WARSAW, Germany - Polish President Bronislaw Komorowski and Israeli counterpart Reuven Rivlin will on Tuesday inaugurate a Warsaw museum chronicling the vibrant 1,000-year history of Poland's Jewish community, all but wiped out during the Holocaust.
Built on the site of the former Warsaw ghetto, the POLIN Museum of the History of Polish Jews will be "a game changer" for Polish Jewish relations, the country's chief rabbi Michael Schudrich told AFP.
"That does not mean the relations were bad, but it means it will make them better," he said.
Poland's Komorowski and Israel's Rivlin will attend the long-awaited unveiling of the museum's core exhibition to the public on Tuesday.
The museum itself has been open to the public since April 2013 and has already drawn more than 400,000 visitors - in part thanks to its eye-catching design.
The serene, glass facade of the building - which has already become an icon of modern architecture - is broken only by a wide, irregular opening that serves as the entrance and main hall.
According to its Finnish architects, Rainer Mahlamaeki and Ilmar Lahdelma, the fracture symbolises the Red Sea crossing of Jews fleeing Egypt.
The museum - named after the Hebrew word for both "Poland" and "rest here" -- uses narrative to bring the past to life, said Barbara Kirshenblatt-Gimblett, director of the museum's core exhibition.
Rather than showcasing myriad artefacts, the museum recounts that past with the help of multimedia installations and by recreating scenes of everyday life.

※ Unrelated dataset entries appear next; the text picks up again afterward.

Relaxed structures: amorphous Si24Se50Te26

A learned potential made each cell by melting and quenching, and DFT then relaxed it at 0 K.

A cell of the glass, with its volume free (50 Se, 24 Si and 26 Te atoms), relaxed in r2SCAN+rVV10:
100
Lattice="14.8339 0 0 0 14.8339 0 0 0 14.8339" pbc="T T T"
Te 10.921 11.783 0.32
Si 14.242 3.009 0.442
Se 9.713 0.678 0.504
Si 5.367 3.804 0.467
Se 5.955 6.013 0.717
Se 8.625 10.642 0.954
Si 2.707 2.751 1.171
Se 11.516 7.94 1.222
Se 2.992 8.414 1.16
Te 5.513 14.297 1.279
Se 10.88 4.282 1.398
Se 1.979 0.626 1.632
Se 13.253 1.324 1.631
Si 0.768 8.295 1.625
Se 0.981 4.141 1.69
Si 11.074 2.027 1.765
Se 14.418 10.18 2.285
Se 4.544 3.033 2.487
Te 3.776 11.858 2.521
Si 9.675 14.437 2.524
Se 11.354 12.843 2.569
Si 13.055 8.441 2.858
Se 6.087 9.592 2.918
Si 6.232 6.117 2.978
Se 14.674 6.858 3.171
Te 7.504 13.254 3.231
Si 4.023 8.595 3.259
Se 7.632 7.805 3.464
Se 7.503 4.311 3.626
Se 10.333 1.413 3.854
Se 4.256 6.489 4.138
Se 2.808 10.051 4.421
Se 11.484 8.606 4.498
Te 3.848 13.716 4.519
Se 8.841 11.13 4.609
Te 13.549 2.755 5.01
Te 1.108 13.855 5.057
Te 12.114 5.014 5.247
Te 2.862 2.719 6
Te 6.898 4.792 6.128
Te 0.622 4.323 6.244
Si 12.611 9.517 6.274
Se 0.026 9.177 6.371
Si 9.852 11.773 6.436
Te 6.407 2.084 6.517
Se 12.185 11.741 6.47
Se 9.346 14.006 6.691
Te 1.958 0.427 7.233
Se 6.038 12.718 7.214
Te 9.803 4.816 7.354
Se 3.338 5.476 7.772
Se 3.75 7.804 8.043
Se 2.589 11.356 8.048
Se 11.965 8.337 8.171
Se 9.165 10.509 8.252
Te 12.478 4.905 8.442
Si 14.19 8.713 8.531
Se 13.215 2.49 8.747
Si 7.397 11.801 8.84
Si 4.559 12.149 8.86
Si 9.653 14.367 8.904
Se 5.712 2.531 9.007
Te 5.639 5.067 9.087
Se 9.473 1.779 9.171
Se 0.381 6.905 9.459
Se 11.859 14.048 9.478
Si 2.354 8.039 9.843
Se 14.351 10.509 9.917
Si 11.577 1.441 9.988
Si 1.795 10.338 9.963
Se 5.835 10.653 10.034
Te 8.696 4.955 10.064
Se 4.176 14.079 10.06
Se 9.06 7.491 10.212
Se 8.151 13.405 10.302
Te 0.367 14.198 10.519
Si 2.527 13.372 11.475
Se 2.608 11.13 11.942
Te 3.016 6.873 11.991
Te 5.701 7.233 11.958
Se 11.703 1.676 12.233
Te 11.776 4.295 12.242
Si 10.079 7.902 12.214
Se 12.319 7.458 12.276
Se 9.677 10.153 12.295
Te 13.28 13.238 12.36
Te 6.658 1.315 12.641
Se 3.191 14.497 13.318
Se 0.312 2.046 13.384
Te 5.858 9.488 13.639
Te 7.01 13.698 13.874
Se 3.583 3.32 13.969
Se 8.925 7.087 13.972
Si 8.313 9.334 13.976
Se 7.321 3.11 14.322
Se 0.179 7.664 14.313
Si 1.227 0.179 14.375
Si 12.863 6.942 14.511
Te 14.755 12.872 14.628
Si 12.55 4.566 14.651

A cell of the glass, with its volume free (50 Se, 24 Si and 26 Te atoms), relaxed in r2SCAN+rVV10:
100
Lattice="14.8074 0 0 0 14.8074 0 0 0 14.8074" pbc="T T T"
Se 6.482 4.103 0.121
Se 1.732 3.117 0.353
Se 2.626 10.505 0.704
Te 12.252 3.239 0.785
Te 8.981 8.542 0.893
Te 8.962 4.01 0.986
Si 1.123 8.878 1.235
Te 14.633 4.553 1.33
Se 14.608 14.222 1.281
Se 4.561 1.181 1.679
Si 5.743 3.137 2.039
Se 11.369 12.458 2.007
Si 6.833 12.713 2.039
Se 14.143 9.978 2.166
Si 2.836 2.568 2.295
Se 12.313 6.889 2.345
Se 8.17 14.542 2.28
Se 1.881 7.217 2.616
Si 13.027 13.776 2.881
Se 8.235 11.15 2.972
Se 4.092 4.317 3.105
Te 8.348 7.246 3.143
Se 4.783 12.784 3.114
Se 5.294 8.909 3.151
Si 9.552 13.01 3.274
Te 7.861 3.088 3.42
Se 12.063 0.924 3.596
Si 13.087 8.586 3.683
Te 10.688 5.806 3.942
Te 1.293 1.52 4.003
Si 3.278 8.309 4.069
Si 4.8 10.832 4.29
Se 14.271 12.746 4.448
Se 11.395 9.787 4.663
Te 0.145 3.887 4.792
Se 2.621 10.356 4.841
Se 9.815 13.338 5.535
Se 3.267 6.614 5.59
Se 14.114 7.845 5.604
Si 11.49 0.116 5.661
Te 4.964 2.078 5.681
Se 6.205 11.431 5.994
Se 7.001 7.692 6.308
Te 6.504 4.18 6.418
Si 12.182 8.722 6.519
Se 10.96 2.136 6.607
Te 13.531 13.845 6.749
Si 4.933 7.086 7.069
Si 6.357 9.609 7.342
Te 0.126 3.079 7.514
Se 10.75 7.222 7.573
Te 5.653 0.296 7.705
Se 13.093 4.762 8.047
Te 3.35 12.092 7.968
Te 9.037 1.778 8.282
Se 5.099 5.226 8.322
Se 4.401 8.939 8.293
Se 12.422 10.146 8.309
Te 0.832 11.19 8.469
Se 8.02 10.419 8.679
Te 3.181 14.694 8.927
Se 1.564 6.491 9.215
Si 11.479 8.368 9.414
Se 2.974 2.875 9.583
Te 12.973 0.148 9.722
Si 14.262 5.74 9.74
Se 11.066 13.269 10.368
Si 7.959 9.113 10.534
Si 2.071 4.731 10.56
Se 6.799 7.131 10.692
Te 0.396 13.669 10.669
Te 10.063 1.74 10.812
Se 6.573 2.861 10.838
Se 12.908 7.238 10.837
Te 0.821 9.905 11.03
Se 10.167 9.054 11.168
Se 6.661 13.753 11.312
Si 4.353 3.063 11.389
Se 0.007 4.221 11.374
Te 3.519 10.345 11.579
Te 9.582 4.226 12.059
Se 3.674 5.117 12.144
Si 6.337 1.037 12.214
Se 6.925 10.182 12.286
Si 11.25 13.244 12.661
Si 6.614 7.996 12.843
Se 0.602 0.26 12.88
Se 4.175 1.357 12.869
Te 11.925 4.868 13.27
Se 13.047 12.027 13.36
Si 7.624 13.515 13.386
Se 9.45 12.153 13.54
Se 11.696 0.441 13.648
Se 8.442 6.977 13.744
Si 3.133 9.119 13.727
Te 0.973 7.752 13.754
Se 7.823 0.907 13.952
Si 13.682 14.134 14.014
Se 4.905 7.738 14.321
Se 6.04 12.474 14.719

A cell of the glass, with its volume free (50 Se, 24 Si and 26 Te atoms), relaxed in r2SCAN+rVV10:
100
Lattice="14.8663 0 0 0 14.8663 0 0 0 14.8663" pbc="T T T"
Se 2.346 11.674 0.408
Te 6.084 2.083 0.587
Si 5.039 7.549 0.703
Se 2.586 0.752 1.019
Si 3.055 9.591 0.967
Te 6.75 13.749 1.12
Se 11.357 2.824 1.446
Se 0.292 3.522 1.396
Se 13.086 6.318 1.477
Se 5.156 9.524 1.869
Se 13.636 11.549 1.857
Si 13.11 4.124 2.114
Te 4.393 5.559 2.165
Si 0.982 11.218 2.218
Si 0.894 1.459 2.312
Se 13.74 0.349 2.397
Se 1.487 9.02 2.546
Te 9 13.829 2.633
Te 9.78 11.217 2.812
Te 8.763 4.976 3.094
Te 4.819 13.087 3.139
Si 14.078 13.19 3.408
Si 10.729 3.445 3.578
Te 4.419 2.086 3.918
Se 7.5 8.234 3.893
Se 11.262 8.174 3.853
Se 1.36 12.657 3.971
Se 12.677 4.33 4.362
Si 9.377 7.006 4.413
Te 1.757 1.788 4.655
Te 4.298 7.209 4.749
Se 10.039 1.742 4.938
Te 8.168 10.45 4.955
Se 12.511 12.784 5.033
Se 2.245 5.816 5.331
Te 6.246 13.335 5.378
Si 11.612 7.92 6.107
Te 5.554 1.162 6.152
Se 13.756 1.306 6.156
Te 6.176 6.101 6.531
Se 9.724 6.751 6.643
Se 13.512 6.784 6.608
Si 11.564 1.746 6.661
Se 1.008 9.697 6.653
Si 13.009 14.136 6.825
Se 5.696 9.756 7.26
Se 11.997 9.853 7.257
Si 2.608 5.477 7.572
Si 13.997 8.781 7.596
Se 11.761 3.72 7.814
Te 4.736 4.146 7.806
Te 4.344 11.912 7.761
Se 11.013 14.725 7.811
Se 0.816 4.136 8.006
Se 8.148 2.792 8.058
Se 2.288 14.797 8.079
Se 14.238 12.917 8.314
Si 1.754 9.07 8.719
Se 3.2 7.284 8.835
Te 7.449 9.288 9.012
Si 9.973 3.544 9.203
Se 3.335 1.518 9.499
Si 0.589 14.439 9.558
Se 7.317 14.416 9.589
Si 1.534 2.9 9.822
Se 14.647 8.543 9.757
Se 9.343 5.578 10.032
Te 3.027 10.822 9.969
Se 14.473 1.585 10.06
Si 7.949 1.695 10.07
Se 11.225 8.32 10.705
Te 5.986 7.728 10.773
Se 10.093 1.995 10.861
Se 12.989 4.918 11.012
Se 9.698 12.203 11.125
Te 6.241 2.953 11.431
Se 2.173 4.251 11.444
Si 11.075 6.148 11.402
Se 1.21 13.244 11.424
Si 7.855 13.453 11.612
Se 12.992 11.277 11.869
Se 6.048 12.309 12.39
Si 12.16 9.269 12.561
Se 4.704 14.315 12.655
Te 12.604 0.293 12.77
Te 7.532 8.896 12.76
Si 11.08 11.9 12.958
Si 6.267 1.09 13.133
Se 8.365 0.16 13.196
Se 13.736 4.293 13.203
Se 13.898 8.08 13.417
Te 0.324 14.62 13.441
Te 2.403 2.386 13.599
Se 10.604 6.092 13.628
Si 12.842 6.167 14.112
Se 3.321 8.095 14.127
Se 10.637 9.975 14.144
Te 4.531 4.188 14.305
Se 11.339 13.628 14.395
Te 7.237 6.874 14.572

A cell of the glass, with its volume free (50 Se, 24 Si and 26 Te atoms), relaxed in r2SCAN+rVV10:
100
Lattice="14.9013 0 0 0 14.9013 0 0 0 14.9013" pbc="T T T"
Si 5.202 14.34 0.146
Se 1.927 6.903 0.334
Se 7.878 7.198 0.263
Se 7.06 12.999 0.276
Si 3.643 11.164 0.366
Te 10.248 1.133 0.478
Se 1.474 10.477 0.568
Se 10.999 13.748 1.314
Te 11.491 7.166 1.516
Se 0.545 14.759 1.52
Te 7.034 1.968 1.998
Te 9.111 5.832 2.056
Si 6.619 11.943 2.249
Te 4.627 0.641 2.28
Se 13.831 2.873 2.353
Se 8.216 10.301 2.442
Se 4.471 11.208 2.505
Se 1.645 13.209 2.921
Te 6.134 4.979 2.962
Se 14.359 6.456 3.027
Si 14.856 1.103 3.33
Se 5.588 7.506 3.301
Te 11.325 8.63 3.821
Te 12.065 3.436 4.109
Se 2.862 5.08 4.228
Se 7.049 13.123 4.169
Si 8.599 11.451 4.37
Se 1.77 1.808 4.539
Si 1.071 6.448 4.637
Se 10.757 12.179 4.608
Se 13.498 14.73 4.644
Si 3.902 7.045 4.732
Se 2.133 8.489 4.655
Si 13.125 5.633 4.777
Si 0.24 13.127 4.758
Se 14.345 11.005 4.912
Te 7.5 4.547 5.398
Se 11.147 6.62 5.401
Te 6.743 1.945 5.847
Te 9.178 0.791 5.897
Se 8.393 10.235 6.327
Se 14.7 5.796 6.436
Si 1.672 0.764 6.571
Se 4.206 10.709 6.599
Si 10.462 11.167 6.648
Se 1.581 13.393 6.572
Se 4.8 6.884 6.86
Se 12.008 9.543 7.174
Si 13.781 10.997 7.152
Se 3.665 1.198 7.573
Si 3.983 8.773 7.797
Se 13.121 13.057 7.901
Se 0.177 1.72 8.033
Te 7.177 12.867 8.283
Se 1.829 8.291 8.492
Te 9.644 1.304 8.634
Se 2.517 4.504 8.557
Si 5.195 11.289 8.58
Te 10.551 12.804 8.555
Te 8.665 3.853 8.894
Si 2.191 2.293 8.967
Te 0.623 10.509 8.957
Se 9.478 7.735 9.435
Se 5.486 9.211 9.497
Te 6.209 2.863 9.909
Te 3.694 12.779 9.929
Se 13.17 6.86 10.023
Te 4.444 4.904 10.203
Te 6.135 13.922 10.657
Si 11.344 8.001 10.754
Se 11.845 10.224 10.909
Se 2.71 1.34 10.988
Te 13.259 14.401 11.183
Te 11.693 1.832 11.531
Se 1.402 5.836 11.637
Si 8.664 7.873 11.584
Se 6.74 6.662 11.839
Si 14.333 6.914 12.002
Se 8.136 10.028 12.14
Se 3.144 9.148 12.326
Si 10.248 10.822 12.452
Se 9.882 13.089 12.466
Te 0.729 1.614 12.602
Se 10.505 7.171 12.735
Se 14.517 9.052 12.793
Se 5.587 0.982 13.376
Se 8.392 3.623 13.601
Se 13.453 13.566 13.559
Se 13.558 5.581 13.707
Si 0.955 5.369 13.841
Si 7.145 5.551 13.811
Si 1.584 8.766 13.938
Te 4.995 9.462 14.031
Te 12.378 2.333 14.12
Si 11.359 12.786 14.18
Se 3.359 13.238 14.282
Se 5.136 4.61 14.402
Si 6.484 2.749 14.53
Se 11.175 10.531 14.526
Te 1.757 3.152 14.675

A cell of the glass, with its volume free (50 Se, 24 Si and 26 Te atoms), relaxed in r2SCAN+rVV10:
100
Lattice="14.9606 0 0 0 14.9606 0 0 0 14.9606" pbc="T T T"
Si 3.485 3.474 0.049
Se 2.867 12.097 0.03
Te 13.818 0.719 0.103
Te 4.913 9.854 0.774
Se 5.344 4.249 1.082
Se 11.5 9.584 1.157
Te 9.94 0.452 1.268
Se 1.954 4.209 1.598
Te 13.386 5.9 1.59
Te 6.58 7.743 1.622
Si 13.668 10.145 1.623
Se 8.396 11.598 1.723
Se 14.253 12.334 1.657
Te 2.474 6.728 1.879
Te 9.101 4.412 2.018
Si 3.093 12.832 2.093
Te 7.863 1.96 2.176
Si 6.158 11.437 2.294
Se 5.237 13.516 2.511
Se 1.769 14.684 2.499
Te 13.512 1.776 2.562
Te 11.452 6.529 3.431
Te 11.459 0.108 3.514
Te 4.688 6.923 3.468
Se 2.492 11.205 3.634
Si 0.248 11.603 3.61
Se 14.225 9.531 3.752
Se 10.645 4.268 4.19
Se 9.996 10.137 4.161
Se 4.466 2.531 4.335
Se 6.199 10.489 4.416
Te 8.388 13.734 4.521
Si 1.442 14.456 4.749
Si 8.225 11.282 5.061
Se 14.702 13.033 5.335
Se 0.989 1.593 5.548
Se 3.452 14.073 5.792
Si 3.251 1.361 5.922
Si 4.468 3.912 6.125
Te 2.712 5.773 6.225
Se 13.745 6.374 6.344
Si 10.186 9.566 6.335
Se 6.337 5.158 6.489
Se 9.935 7.309 6.674
Se 7.35 14.342 6.797
Te 8.391 1.687 7.088
Se 12.306 9.865 7.083
Se 8.559 10.85 7.287
Si 12.082 7.604 7.364
Si 4.757 6.487 7.52
Se 5.403 8.66 7.59
Se 3.996 2.407 7.801
Se 12.019 2.634 7.891
Se 11.404 13.972 7.856
Se 10.187 4.111 8.136
Si 10.476 1.021 8.411
Si 14.458 6.526 8.532
Te 1.135 8.477 8.655
Se 4.185 12.936 8.95
Se 1.118 14.862 8.988
Se 13.924 11.741 9.406
Se 12.454 7.003 9.526
Te 0.584 4.577 9.701
Se 4.467 6.038 9.746
Si 5.683 7.97 9.785
Si 12.089 13.032 9.857
Se 7.153 3.876 10.1
Se 7.958 7.635 10.075
Si 9.386 3.46 10.233
Te 6.322 12.46 10.322
Si 2.864 14.183 10.314
Se 10.174 11.948 10.448
Si 14.932 13.51 10.447
Se 9.99 1.308 10.666
Se 4.143 0.98 11.049
Si 7.832 5.711 11.314
Te 0.697 8.806 11.332
Se 13.047 14.48 11.347
Te 4.763 9.535 11.56
Se 0.625 1.811 11.895
Se 9.951 4.969 11.86
Se 1.662 13.017 11.9
Te 14.378 5.572 11.973
Se 11.887 9.385 12.276
Si 2.813 1.958 12.609
Te 2.916 7.785 12.606
Si 10.416 11.121 12.58
Se 3.415 4.142 12.819
Te 5.176 12.683 12.92
Se 8.28 10.512 13.108
Se 6.707 6.263 13.191
Te 14.548 3.179 13.775
Te 7.097 14.312 13.951
Se 10.798 12.746 14.141
Se 12.164 6.361 14.345
Si 12.549 8.637 14.344
Te 7.23 3.984 14.369
Si 8.551 12.324 14.512
Se 3.201 1.213 14.728
Se 14.73 9.139 14.802

A cell of the glass, with its volume free (50 Se, 24 Si and 26 Te atoms), relaxed in r2SCAN+rVV10:
100
Lattice="14.9177 0 0 0 14.9177 0 0 0 14.9177" pbc="T T T"
Se 10.911 8.1 0.111
Te 1.445 11.828 0.105
Te 9.634 11.403 0.434
Te 12.448 11.67 0.376
Te 3.101 14.321 0.531
Te 5.304 8.701 0.72
Se 9.383 13.84 1.147
Te 14.345 8.248 1.216
Te 2.587 8.589 1.381
Se 12.663 1.49 1.479
Si 14.74 2.431 1.524
Se 14.779 4.726 1.648
Se 10.456 4.573 1.665
Si 10.21 6.829 1.871
Te 5.176 12.698 2.035
Se 6.948 3.696 2.402
Se 3.2 4.556 2.476
Se 8.066 7.358 2.451
Te 13.276 10.509 2.735
Se 1.048 1.341 3.126
Se 11.639 7.271 3.603
Se 6.447 10.696 3.552
Si 5.076 4.017 3.659
Si 7.628 5.479 3.697
Si 11.011 5.066 3.848
Si 2.324 3.048 3.936
Te 2.629 9.735 3.936
Te 12.007 1.468 3.963
Te 12.112 12.986 4.176
Se 12.737 3.875 4.638
Se 8.707 13.532 4.735
Se 4.257 2.177 4.797
Se 5.732 5.819 4.922
Se 9.214 4.969 5.249
Se 14.4 13.491 5.222
Si 7.164 11.879 5.262
Se 1.061 4.331 5.355
Se 7.63 1.782 5.629
Te 1.141 8.094 5.564
Te 13.896 9.753 6.226
Si 7.616 14.577 6.42
Te 8.2 9.93 6.536
Se 5.75 13.244 6.487
Se 2.497 11.727 6.664
Te 11.323 12.176 7.221
Si 13.355 13.655 7.221
Si 1.546 3.413 7.373
Te 12.756 7.022 7.423
Se 1.359 1.127 7.591
Se 7.326 3.124 7.572
Te 12.279 1.028 7.651
Si 0.554 11.151 7.732
Se 3.629 4.186 7.806
Se 4.776 8.972 7.812
Se 11.312 4.962 8.434
Si 3.262 10.544 8.47
Se 8.634 14.621 8.483
Si 14.434 1.806 8.774
Se 14.799 4.055 8.822
Se 14.813 13.059 8.853
Se 8.013 10.735 8.951
Si 7.465 1.535 9.188
Se 11.611 8.428 9.3
Se 1.313 9.828 9.413
Se 8.245 6.635 9.522
Si 5.891 10.063 9.48
Se 5.45 0.728 9.918
Si 10.527 6.489 9.878
Si 3.378 4.517 10.035
Se 4.451 11.775 9.967
Te 11.486 12.278 10.138
Se 2.334 6.512 10.225
Te 11.647 0.056 10.723
Se 5.549 4.548 10.731
Se 8.568 2.664 10.83
Se 14.148 0.99 10.911
Se 2.6 2.68 11.184
Si 4.871 2.451 11.335
Si 7.791 7.817 11.416
Se 5.829 8.924 11.479
Se 9.621 9.164 11.853
Se 11.14 5.777 11.99
Te 8.103 13.902 12.316
Si 1.831 6.588 12.46
Si 7.807 1.464 12.641
Te 0.731 13.143 12.669
Te 3.295 14.238 12.699
Se 14.681 5.706 12.906
Se 2.082 8.818 12.879
Si 9.897 7.292 13.157
Se 7.752 6.558 13.347
Se 11.98 14.265 13.306
Se 5.72 2.032 13.423
Te 14.669 9.647 13.734
Si 9.812 14.661 14.004
Te 3.224 5.28 14.088
Se 9.345 1.988 14.233
Se 0.629 2.192 14.312
Si 0.863 4.471 14.498
Te 5.707 11.227 14.688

That account includes dark chapters like the World War II Holocaust, during which Nazi Germany killed millions of Jews in occupied Poland, and the anti-Semitism that was an undeniable fact of Jewish life throughout Europe, Poland included.
But the exhibition also sheds a rare light on the richness of Jewish life in Poland - once home to the world's largest Jewish community.
Jews first arrived in Poland in the Middle Ages. By the mid 18th-century, there were 750,000 living across the United Kingdom of Poland and Lithuania, having been chased out of western Europe.
By 1939, that number was up to 3.3 million Jews, or around 10 per cent of the entire Polish population. Only between 200,000 to 300,000 survived the Second World War.
Most emigrated and now the active Jewish community numbers only around 7,000.
Tens of thousands of other Poles have Jewish roots but either do not identify with the community or are unaware of their heritage.
The museum's creation has coincided with an unexpected "coming out" of a third-generation of descendants of Jews who survived the Holocaust.
For instance, a play entitled "The Hideout", which premiered in Warsaw on Saturday, tells the tale of people who spent two years in hiding in closets or under floors during the Nazi occupation.
Over the course of the play, it becomes clear that the trauma of the Holocaust runs so deep that survivors dare not speak of it to their children and grandchildren.
The subject is also taboo for the Christian Poles who hid them.
Private donors, Diaspora Jews and Poles raised 33 million euros (S$53.48 million) to pay for the museum's core exhibition, while the city of Warsaw and culture ministry funded the building to the tune of 42.5 million euros.
"The level of anti-Semitism in Poland is much less than in countries lik France, or Austria, or Hungary," said Schudrich.
"But whatever is left, certainly this museum will help to make anti-Semitism even smaller."